Granny Arrested For Smuggling Cocaine in Her Girdle at JFK
I spent all of last week in Costa Rica, so I had a lot of catching up to do when I returned. And when I went to check my news feed for weird legal stories to write about here, it did not disappoint. A man shot both an armadillo (or an armadilla, as it is pronounced in the South) and his mother-in-law (I feel as if there is a good mother-in-law joke in there somewhere), and a 70-year-old woman was arrested for smuggling cocaine in her girdle – though for me, the real crime there is that someone still wears a girdle in this day and age.
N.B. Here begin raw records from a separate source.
First-principles data

r2SCAN gives Mn2Fe4Ga2C (space group P4/mmm) a log moment slope with log volume of 0.89 and a hydrostatic bulk modulus of 130 GPa.
r2SCAN predicts that TmCo₂Ge₂ (space group I4/mmm) (remark: 4f moments left out) has a log moment slope with log volume of 8.78 and a hydrostatic bulk modulus of 116 GPa.
r2SCAN gives YCoSn₂ (space group Cmcm) a log moment slope with log volume of 4.20 and a hydrostatic bulk modulus of 84.7 GPa.
r2SCAN predicts that Gd₂CoGa₈ (space group P4/mmm) has a log moment slope with log volume of 0.03 and a hydrostatic bulk modulus of 84.2 GPa.
r2SCAN gives Y₂FeIrAl₄ (space group Amm2) a log moment slope with log volume of 0.69 and a hydrostatic bulk modulus of 91.9 GPa.
r2SCAN gives ScMnPt₆ (space group P4/mmm) a log moment slope with log volume of 0.55 and a hydrostatic bulk modulus of 222 GPa.
r2SCAN predicts that Zr₄CoGa (space group P4/mcc) has a log moment slope with log volume of 3.65 and a hydrostatic bulk modulus of 113 GPa.
r2SCAN predicts that Fe₂Pd₉Au (space group P4/mmm) has a log moment slope with log volume of 0.08 and a hydrostatic bulk modulus of 181 GPa.
r2SCAN gives Ti₃RuTe₆ (space group R3̄) a log moment slope with log volume of 4.41 and a hydrostatic bulk modulus of 53.9 GPa.
r2SCAN+rVV10 gives AgMnTe₂ (space group P2₁/m) a log moment slope with log volume of 0.40 and a hydrostatic bulk modulus of 37.9 GPa.
r2SCAN predicts that V₄Mn₃Ga (space group Pmmm) has a log moment slope with log volume of 1.64 and a hydrostatic bulk modulus of 96.9 GPa.
r2SCAN gives Y2NiIr4Ge3 (space group P-4m2) a log moment slope with log volume of 10.7 and a hydrostatic bulk modulus of 178 GPa.
r2SCAN gives TiCrAl₆ (space group P4/mmm) a log moment slope with log volume of 1.41 and a hydrostatic bulk modulus of 110 GPa.
r2SCAN predicts that Cr₅Se₈ (space group C2/m) has a log moment slope with log volume of 0.51 and a hydrostatic bulk modulus of 56.1 GPa.
r2SCAN+rVV10 gives Y4TeS2 (space group R-3m) a log moment slope with log volume of 0.37 and a hydrostatic bulk modulus of 73.0 GPa.
r2SCAN gives TiNi₃Zn₂ (space group P3̄m1) a log moment slope with log volume of 3.70 and a hydrostatic bulk modulus of 172 GPa.
r2SCAN+U gives Sr3LaTi4O12 (space group Amm2) a log moment slope with log volume of 0.66 and a hydrostatic bulk modulus of 188 GPa.
r2SCAN gives Sc8CuAg2 (space group C2/m) a log moment slope with log volume of 0.77 and a hydrostatic bulk modulus of 70.7 GPa.
r2SCAN gives Zr₂PdCu (space group Amm2) a log moment slope with log volume of 1.31 and a hydrostatic bulk modulus of 134 GPa.
r2SCAN gives Ti₃Ag₂In₃ (space group Immm) a log moment slope with log volume of 3.20 and a hydrostatic bulk modulus of 98.8 GPa.
r2SCAN gives La₃Al₃Si (space group Imm2) a log moment slope with log volume of 1.21 and a hydrostatic bulk modulus of 55.6 GPa.
r2SCAN gives Pd₄Ag (space group R3̄m) a log moment slope with log volume of 0.56 and a hydrostatic bulk modulus of 165 GPa.
r2SCAN gives MoCuAl₂ (space group P4/mmm) a log moment slope with log volume of 1.64 and a hydrostatic bulk modulus of 161 GPa.
r2SCAN gives Hf₆MnGa₂ (space group P6̄2m) a log moment slope with log volume of 4.09 and a hydrostatic bulk modulus of 109 GPa.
Calculated properties

We ran PBE+U on cubic FeSbV and found that its lowest zone-center optical phonon frequency (negative if imaginary) is 219.4 cm⁻¹.

When Mn3Ir (P63/mmc) is calculated with r2SCAN, the lowest zone-center optical phonon frequency (negative if imaginary) is -75.47 cm⁻¹.

We ran SevenNet-0 (machine-learned potential) on NO6PRb2 (Pm) and found that its lowest zone-center optical phonon frequency (negative if imaginary) is 21.93 cm⁻¹.

When CdLi2S4Si (I-4) (uniaxial strain ε = -1% along [001]) is calculated with PBE, the lowest zone-center optical phonon frequency (negative if imaginary) is 87.71 cm⁻¹ and the ε_∞ (isotropic average) is 4.624.

When 3R-MoS2 (R3m) (under an applied pressure of 1 GPa) is calculated with PBE+D3(BJ), the lowest zone-center optical phonon frequency (negative if imaginary) is 288.9 cm⁻¹.

We ran CHGNet 0.3.0 (machine-learned potential) on CrNbO10Te2 (P4) and found that its lowest zone-center optical phonon frequency (negative if imaginary) is -106.5 cm⁻¹.

When NbO6Pb2Sc (Amm2) is calculated with MACE-MPA-0 (machine-learned potential), the lowest zone-center optical phonon frequency (negative if imaginary) is 42.48 cm⁻¹.

When CuTi (P6_3/mmc) is calculated with MACE-MPA-0 (machine-learned potential), the lowest zone-center optical phonon frequency (negative if imaginary) is 95.27 cm⁻¹.

We ran r2SCAN on AlBO3 (R-3c) (same cell size and shape as CrBO3) and found that its lowest zone-center optical phonon frequency (negative if imaginary) is 278.5 cm⁻¹.

We ran optB88-vdW on Mo2Se3Te (P3m1) (-1.5% uniaxial strain along [11-20]) and found that its lowest zone-center optical phonon frequency (negative if imaginary) is 19.37 cm⁻¹.

We ran PBEsol on Ge3Si (P3m1) (+5.4% shear strain between [1-100] and [0001]) and found that its lowest zone-center optical phonon frequency (negative if imaginary) is 57.06 cm⁻¹.

When HfO5W (Pmma) is calculated with r2SCAN, the lowest zone-center optical phonon frequency (negative if imaginary) is -243.3 cm⁻¹.

We ran PBEsol on AlGaInP3 (P3m1) and found that its lowest zone-center optical phonon frequency (negative if imaginary) is 58.76 cm⁻¹.

When TaW3 (P2/m) is calculated with PBE, the lowest zone-center optical phonon frequency (negative if imaginary) is 143.2 cm⁻¹.

When SSb2SeTe (R3m) is calculated with PBE+D3(BJ), the lowest zone-center optical phonon frequency (negative if imaginary) is 48.76 cm⁻¹.

We ran PBEsol on MoSi2-type AlAu2 and found that its lowest zone-center optical phonon frequency (negative if imaginary) is 92.53 cm⁻¹.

The Shot Heard Round the Yard
The expression kill two birds with one stone recently took on a whole new meaning. A Georgia man was out shooting armadillos with his pistol. It is, apparently, encouraged in his town to shoot armadillos in general, but pistols are not the gun of choice in such a situation. Why? Because if you shoot an armadillo with a pistol, here is what might happen:
- The bullet ricochets off the animal’s sturdy back;
- The bullet then hits a fence;
- The bullet ricochets off the fence;
- The bullet flies through the back door of your mother-in-law’s mobile home;
- The bullet goes through the recliner where your mother-in-law is sitting; and,
- The bullet finally stops … after hitting your mother-in-law in the back.
The lady in question walked away just fine and is not pressing charges; however, I would not recommend any of you mom-in-law haters out there try this at home. It might not work out so well for you.
Granny’s Got a Drug Cartel
It’s not often that we hear of a story where people are trying to find out what’s inside a 70-year-old woman’s underwear, but recently at JFK airport TSA officials did just that. Olive Fowler is not your average little, old lady. Sure, she wears girdles and granny panties just like everyone else, but her Victoria’s Secret is a little darker than most of the others.
Sweet lil’ Olive was spotted at JFK sweating profusely – wait! As anyone of her generation could tell you, women don’t sweat, they glisten – and avoiding the eyes of cops. So she was taken away for additional screening. The TSA officials found more under her girdle than they had bargained for, in the form of $73,000 worth of cocaine. She was taken away by the authorities and will likely face jail time.
The moral of this story is that you should not judge a book by its cover. Even the dusty ones that look old and boring can be a gold mine (which now gives new meaning to the expression digging for gold).